Cash market prices overall tumbled just above 8 cents Wednesday as traders noted a market lacking bids. An outage lifted Florida Gas Transmission into the plus column, but Gulf, West Coast, and Rockies points all slid close to a dime.
Northeast points fell even further. At the close of futures trading the April futures contract had fallen 5.4 cents to $2.302 and May had retreated 6.2 cents to $2.400. April crude oil rose $1.46 to $106.16/bbl.
Florida Gas Transmission registered the lone gain of all pricing points, but that was due to unscheduled maintenance. “We are seeing a compressor station undergoing unplanned maintenance this morning, and that will cut the flow to half of what goes through that point,” said a Florida utility buyer. “We had to pull some gas from storage and filled with Zone 3 after 9 a.m.” The buyer remarked that typically between the three zones prices were normally flat, “but today you saw a 12-13 cent difference between the zones. I expect prices o settle back down once the maintenance is complete.”
Next-day gas on Florida Gas Transmission Zone 3 rose a couple of cents to $2.35.
The buyer noted that this could be a good time to take down storage to make up for the lower volumes. “It just depends on what [the] WACOG [weighted average cost of gas] is, but there is so much cheaper gas on the market than usual; that is why people are sitting on their gas and not doing anything with it. There are storage facilities that make you take gas out, but ours is not one of them. We have our storage gas completely hedged, so to take it out, you are going to either lose money on the physical transaction or make it up on the financial side,” he said.
Other Gulf points were more representative of the market as a whole.

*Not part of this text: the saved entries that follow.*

O 7.247 3.792 7.914
O 3.516 6.953 7.899
O -0.203 10.124 7.882
O 9.667 2.851 8.214
O 5.923 6.008 8.239
O -1.521 12.34 8.239
Si 12.509 0.991 8.296
Si 8.762 4.177 8.287
Si 5.025 7.339 8.314
O 2.189 9.165 8.252
Si 1.301 10.505 8.316
O 5.921 0.415 8.389
O 2.182 3.572 8.389
O 11.297 6.725 8.381
O 7.588 9.926 8.385
O 8.535 0.496 8.821
Si 3.494 2.728 8.802
O 4.786 3.683 8.836
Si -0.245 5.889 8.771
O 1.054 6.828 8.827
Si 8.892 9.075 8.793
O 10.199 10.011 8.829
Si 5.174 12.256 8.799
F -0.259 1.601 9.746
F 8.864 4.82 9.724
F 5.059 7.906 9.779
F 1.324 11.069 9.783
F 3.282 2.139 10.237
F -0.474 5.288 10.219
F 8.689 8.48 10.227
F 4.972 11.664 10.235
Ag 10.947 3.466 11.392
Ag 8.929 1.841 11.748
Ag 11.209 1.813 13.378

A slab (Ag3F8H8O56Si32, net moment 1 μB), relaxed in r2SCAN+rVV10 with the first 40 atoms held:
107
Lattice="12.8567 0 0 -2.0524 12.6918 0 0 0 26.7" pbc="T T F"
H 7.08 2.814 2
H 3.353 5.987 2
H -0.375 9.16 2
H 8.755 12.333 2
H 1.73 0.184 2.474
H 10.859 3.357 2.474
H 7.132 6.53 2.474
H 3.405 9.703 2.474
O 5.86 1.102 3.332
O 2.133 4.275 3.332
O 11.262 7.448 3.332
O 7.535 10.621 3.332
Si 6.589 2.542 3.355
Si 2.862 5.715 3.355
Si -0.866 8.888 3.355
Si 8.264 12.061 3.355
Si 2.254 0.294 3.843
O 9.267 0.518 3.774
Si 11.383 3.467 3.843
O 5.539 3.691 3.774
Si 7.656 6.64 3.843
O 1.812 6.864 3.774
Si 3.929 9.813 3.843
O 10.941 10.037 3.774
O 0 2.816 3.898
O 9.129 5.989 3.898
O 5.402 9.162 3.898
O 1.675 12.335 3.898
Si 5.232 0.017 4.345
O 2.383 1.84 4.29
Si 1.505 3.19 4.345
O 11.512 5.013 4.29
Si 10.634 6.363 4.345
O 7.785 8.186 4.29
Si 6.907 9.536 4.345
O 4.058 11.359 4.29
O 7.806 2.578 4.414
O 4.078 5.75 4.414
O 0.351 8.923 4.414
O 9.48 12.096 4.414
Si 9.106 1.72 4.846
Si 5.376 4.892 4.846
Si 1.649 8.064 4.845
Si 10.778 11.238 4.846
O 10.407 2.676 4.865
O 6.679 5.847 4.865
O 2.953 9.02 4.866
O -0.774 12.191 4.865
O 5.258 0.64 5.837
O 1.539 3.829 5.829
O 10.654 6.991 5.834
O 6.938 10.161 5.836
O 8.922 1.127 6.334
O 5.173 4.298 6.331
O 1.444 7.469 6.329
O 10.573 10.648 6.332
Si 4.681 0.362 7.317
O 0.232 2.099 7.271
Si 0.967 3.539 7.309
O 9.338 5.291 7.317
Si 10.091 6.721 7.323
O 5.631 8.444 7.31
Si 6.375 9.877 7.319
O 1.889 11.619 7.305
O 3.644 1.524 7.725
O -0.081 4.693 7.722
O 9.052 7.885 7.731
O 5.318 11.033 7.718
Si 9.517 1.294 7.831
Si 5.771 4.447 7.827
Si 2.044 7.619 7.823
Si -1.681 10.797 7.826
O 10.986 0.639 7.933
O 7.24 3.786 7.904
O 3.515 6.961 7.896
O -0.213 10.129 7.896
O 9.646 2.848 8.238
O 5.914 6 8.245
O 2.189 9.173 8.238
O -1.525 12.352 8.233
Si 12.507 1.005 8.304
Si 8.746 4.177 8.319
Si 5.024 7.336 8.309
Si 1.294 10.506 8.307
O 5.887 0.386 8.394
O 2.172 3.572 8.382
O 11.307 6.746 8.383
O 7.574 9.925 8.397
O 8.501 0.506 8.803
Si 3.479 2.727 8.792
O 4.778 3.672 8.828
Si -0.245 5.896 8.789
O 1.057 6.841 8.826
Si 8.888 9.082 8.808
O 10.192 10.018 8.828
Si 5.158 12.249 8.76
F -0.213 1.638 9.74
F 8.787 4.754 9.779
F 5.065 7.919 9.769
F 1.347 11.083 9.769
F 3.275 2.132 10.226
F -0.446 5.301 10.223
F 8.674 8.469 10.232
F 5.002 11.655 10.219
Ag 7.312 11.976 11.41
Ag 9.885 11.885 11.662
Ag 10.455 1.607 11.893

A slab (Ag3F8H8O56Si32, net moment 1 μB), relaxed in r2SCAN+rVV10 with the first 40 atoms held:
107
Lattice="12.8567 0 0 -2.0524 12.6918 0 0 0 26.7" pbc="T T F"
H 7.08 2.814 2
H 3.353 5.987 2
H -0.375 9.16 2
H 8.755 12.333 2
H 1.73 0.184 2.474
H 10.859 3.357 2.474
H 7.132 6.53 2.474
H 3.405 9.703 2.474
O 5.86 1.102 3.332
O 2.133 4.275 3.332
O 11.262 7.448 3.332
O 7.535 10.621 3.332
Si 6.589 2.542 3.355
Si 2.862 5.715 3.355
Si -0.866 8.888 3.355
Si 8.264 12.061 3.355
Si 2.254 0.294 3.843
O 9.267 0.518 3.774
Si 11.383 3.467 3.843
O 5.539 3.691 3.774
Si 7.656 6.64 3.843
O 1.812 6.864 3.774
Si 3.929 9.813 3.843
O 10.941 10.037 3.774
O 0 2.816 3.898
O 9.129 5.989 3.898
O 5.402 9.162 3.898
O 1.675 12.335 3.898
Si 5.232 0.017 4.345
O 2.383 1.84 4.29
Si 1.505 3.19 4.345
O 11.512 5.013 4.29
Si 10.634 6.363 4.345
O 7.785 8.186 4.29
Si 6.907 9.536 4.345
O 4.058 11.359 4.29
O 7.806 2.578 4.414
O 4.078 5.75 4.414
O 0.351 8.923 4.414
O 9.48 12.096 4.414
Si 9.103 1.718 4.846
Si 5.376 4.891 4.845
Si 1.649 8.065 4.846
Si 10.781 11.239 4.845
O 10.407 2.673 4.867
O 6.68 5.846 4.866
O 2.954 9.019 4.865
O -0.775 12.195 4.864
O 5.263 0.656 5.829
O 1.521 3.816 5.836
O 10.667 6.983 5.838
O 6.936 10.157 5.839
O 8.898 1.123 6.332
O 5.17 4.296 6.328
O 1.442 7.474 6.33
O 10.595 10.646 6.332
Si 4.685 0.358 7.305
O 0.198 2.107 7.304
Si 0.95 3.538 7.32
O 9.355 5.259 7.307
Si 10.095 6.695 7.318
O 5.61 8.433 7.287
Si 6.35 9.869 7.314
O 1.897 11.609 7.256
O 3.636 1.51 7.722
O -0.094 4.697 7.733
O 9.034 7.848 7.711
O 5.309 11.028 7.724
Si 9.488 1.265 7.831
Si 5.764 4.44 7.825
Si 2.04 7.619 7.826
Si -1.673 10.808 7.831
O 10.957 0.604 7.915
O 7.235 3.782 7.903
O 3.508 6.952 7.903
O -0.204 10.153 7.938
O 5.91 5.994 8.246
O 2.193 9.173 8.239
O -1.545 12.361 8.244
Si 12.465 0.999 8.316
O 9.63 2.816 8.257
Si 8.745 4.156 8.312
Si 5.017 7.33 8.302
Si 1.319 10.521 8.301
O 5.887 0.384 8.382
O 2.162 3.559 8.386
O 11.289 6.743 8.405
O 7.545 9.882 8.403
O 8.493 0.485 8.827
Si 3.471 2.713 8.789
O 4.772 3.661 8.822
Si -0.25 5.897 8.808
O 1.055 6.83 8.82
Si 8.876 9.061 8.759
O 10.163 10.015 8.794
Si 5.141 12.23 8.791
F 1.463 11.168 9.73
F 12.514 1.588 9.771
F 8.792 4.748 9.768
F 5.08 7.923 9.757
F 3.275 2.121 10.224
F -0.459 5.29 10.236
F 8.741 8.454 10.214
F 4.934 11.633 10.224
Ag 11.186 8.576 11.234
Ag 0.859 8.752 11.725
Ag -0.84 10.996 11.836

Next-day gas on ANR SE, Texas Eastern E LA and Columbia Gulf Mainline were a little more than a nickel lower.
On the West Coast prices slumped as well. “We haven’t had a winter, and there is only one direction for prices to go, down,” said a California markets trader. “From the time we started trading today, every BALMO is offered. I don’t see anything showing strength out there right now. BALMO PG&E Citygate is $2.44 bid and $2.46 offered. BALMO Rockies was trading Tuesday at $2.15 and it is offered at $2.10. The whole complex is just off.”
Quotes at California points were down as well. Next-day gas at PG&E Citygate fell almost a nickel, but SoCal Border was off by nearly a dime.
Rockies points fared little better. Malin deliveries shed almost a nickel and Northwest Wyoming Pool dropped just over a mickel.
The ever-volatile Northeast remained true to its colors with losses outpacing most other points. Next-day gas into the Algonquin Citygate dropped almost 15 cents and deliveries to Iroquois Waddington shed just shy of a quarter. Quotes on Tennessee Zone 6 200 L fell a dime.
The high in Boston Thursday is expected to reach 63, which is 20 degrees above normal, according to The Weather Channel.
Futures traders saw important market support dissipating. “It looks like winter might be over,” said a New York floor trader. “The factors that were propping it up from these levels before are going to have a hard time convincing the market that it should be back up the other way. The fear could be that even with cuts in production, there is still plenty of supply. I have a circle around $1.80.”
Those fears may become more apparent with the 10:30 a.m. release on Thursday of Energy Information Administration (EIA) storage figures that are expected to show a withdrawal greater than last year, but less than the five-year average.
Last Friday Energy Metro Desk published an early survey showing an expected withdrawal for the week ended March 2 of 83 Bcf. The survey queried 12 market analysts and had a range of 70 Bcf to 95 Bcf. A more recent poll of 25 analysts conducted by Reuters showed an average of 84 Bcf with a range of 56 Bcf to 93 Bcf. Ritterbusch and Associates forecasts a draw of 81 Bcf and Bentek Energy, utilizing its North American flow model, is looking for a pull of 87 Bcf. Last year 63 Bcf was withdrawn and the five-year average is for a decline of 92 Bcf.
Analysts see the inventory report as guiding the market for the next week. “This week’s underground storage report may be the last to show a decent drawdown, especially if forecasts for a warmer-than-average March come true,” said Peter Beutel of Daily Oil Hedger. In his view, there is “no reason to expect anything different, actually. How it turns out will actually act to instruct traders over the next week or so. We are already looking at heavy surpluses against year-ago and five-year-average levels, and we had a drawdown of 71 Bcf a year ago with the five-year average coming in at 99 Bcf.”
Technical analysts see a breach of the low $2.20s as signaling further, perhaps extreme, weakness. “Peg $2.237-2.264-2.229 as the lowest levels consistent with a corrective retreat,” said Brian LaRose, an analyst with United-ICAP. If spot futures “can carve out a bottom from this support zone we will have a case for another leg up in this seasonal cycle. Fail to turn higher and an immediate test of $2.087-1.964 support will be on tap.” On a more ominous note LaRose contends that if the market were to break recent lows at $2.231, that “opens up room down to $1.074-0.876!”